The appellant admitting that materials aggregating $628.62 entered into the construction of her houses, claims that the cash payments are to be applied to the oldest account, which would more than pay for all the materials for which she would in any event be liable. The plaintiffs, on the other hand, claiming that, inasmuch as it nowhere appears that the money paid or any part of it was the money of the appellant, it is to be applied as they may elect and that they have applied it to the account of the husband upon the materials which entered into the construction of houses other than those of the appellant.

The court below, in the exercise of its discretion, seeks to - preserve and enforce by its decree the general equities which should govern between the plaintiffs and the appellant and with the application of the general principles which underlie this effort we are content, but the court below seems to have overlooked the payment of $300 made at a time when' the materials for the appellant’s houses constituted the only indebtedness of the defendants, or either of them, to the plaintiffs. So far as the testimony shows, no other materials had been furnished and no contracts for future delivery had been made. That payment, therefore, whether the money of appellant or her husband, could only have been made, so far as the testimony shows, on account of the materials for her houses and must be so applied. The court evidently finds, as a fact, which is incorporated in its decree, that the amount of materials entering into appellant’s houses was $628.62 which, with an attorney’s commission of five per cent — $31.43—equals the exact amount for which the judgment was allowed to stand.

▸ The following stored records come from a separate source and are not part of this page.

{"compound": "Sr0.5Pb0.5Zr0.75Hf0.25O3/KTaO3 heterojunction, pseudomorphic on Ba0.5Pb0.5TiO3(001)", "method": "an ML model of a dielectric-dependent hybrid+SOC", "remark": "this method failed a lab check", "band offset CBM(second layer) − CBM(first layer) [eV]": -1.3}
{"compound": "SrTi0.75Ge0.25O3/SrTiO3 heterojunction, pseudomorphic on SrTiO3(001)", "method": "an ML model of a dielectric-dependent hybrid+SOC", "remark": "this method failed a lab check", "band offset CBM(second layer) − CBM(first layer) [eV]": -0.1}
{"compound": "MgAs2", "space_group": "P21/c", "method": "ML-r²SCAN", "average lattice thermal conductivity κ_L at 300 K without isotope scattering (Boltzmann transport equation, r2SCAN) [W/(m K)]": 7}
{"compound": "monoclinic SrLaWVO6", "space_group": "Pc", "method": "ML-r²SCAN+U", "modulus of elasticity in shear [GPa]": 73}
ML-r2SCAN+U+rVV10 and HSE06 gives Sn<sub>3</sub>H<sub>3</sub>MnLiO<sub>6</sub> in P2<sub>1</sub>3 a static permittivity of 8.9.
ML-r2SCAN+rVV10 and HSE06 gives dipotassium tetrabromozincate in P2<sub>1</sub>/m a static permittivity of 6.8.
ML-r2SCANh predicts that BaSi<sub>2</sub>O<sub>2</sub>N<sub>2</sub> in Cmc2<sub>1</sub> has a static permittivity of 11.4.
ML-r2SCAN and r2SCAN+rVV10 predicts that Sr3Ga2Sb4 in C2/c has a static permittivity of 19.0.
GaAs$_{0.25}$P$_{0.75}$–In$_{0.375}$Al$_{0.625}$P heterointerface (substrate: AlP(001)); ML-HSE06 with spin–orbit coupling (remark: this method failed a lab check); electron barrier from the first layer into the second -0.44 eV
Hg$_{0.375}$Cd$_{0.625}$Se$_{0.5625}$Te$_{0.4375}$–Zn$_{0.4375}$Cd$_{0.5625}$S$_{0.5625}$Se$_{0.0625}$Te$_{0.375}$ heterointerface (substrate: CdTe(001)); ML-HSE06 with spin–orbit coupling (remark: this method failed a lab check); electron barrier from the first layer into the second 0.51 eV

It is clear from the testimony that the wife became the surety of her husband upon the note in controversy, but admitting that a portion of the indebtedness was her own, or at least incurred in and about the improvement of her separate estate and that she was morally bound in equity and good conscience to pay therefor and that this moral obligation constituted a good consideration for the note, it would be so only to the extent of the benefits received by her.

There is an attempt in the appellee’s argument to charge the appellant with the materials for the Hay house, on the ground that it was hers, but there is no evidence to sustain the claim, and it is at least inferentially denied in the appellant’s testimony and directly bj1, her husband, and is not sustained by the court’s finding as contained in the decree.

We are of the opinion also that appellant should be charged with interest from the time at least when her houses were finished — say July 1,1900. Deducting, therefore, the payment of $300 made in June, 1900, from $628.62, there would be a balanee of $328.62, which, with interest from July 1, 1900, and attorney’s commission thereon, is the amount for which the judgment should be held valid and, as so modified, the decree of the court below is affirmed and the record remitted to enter decree accordingly. Costs of this appeal to be paid by appellant.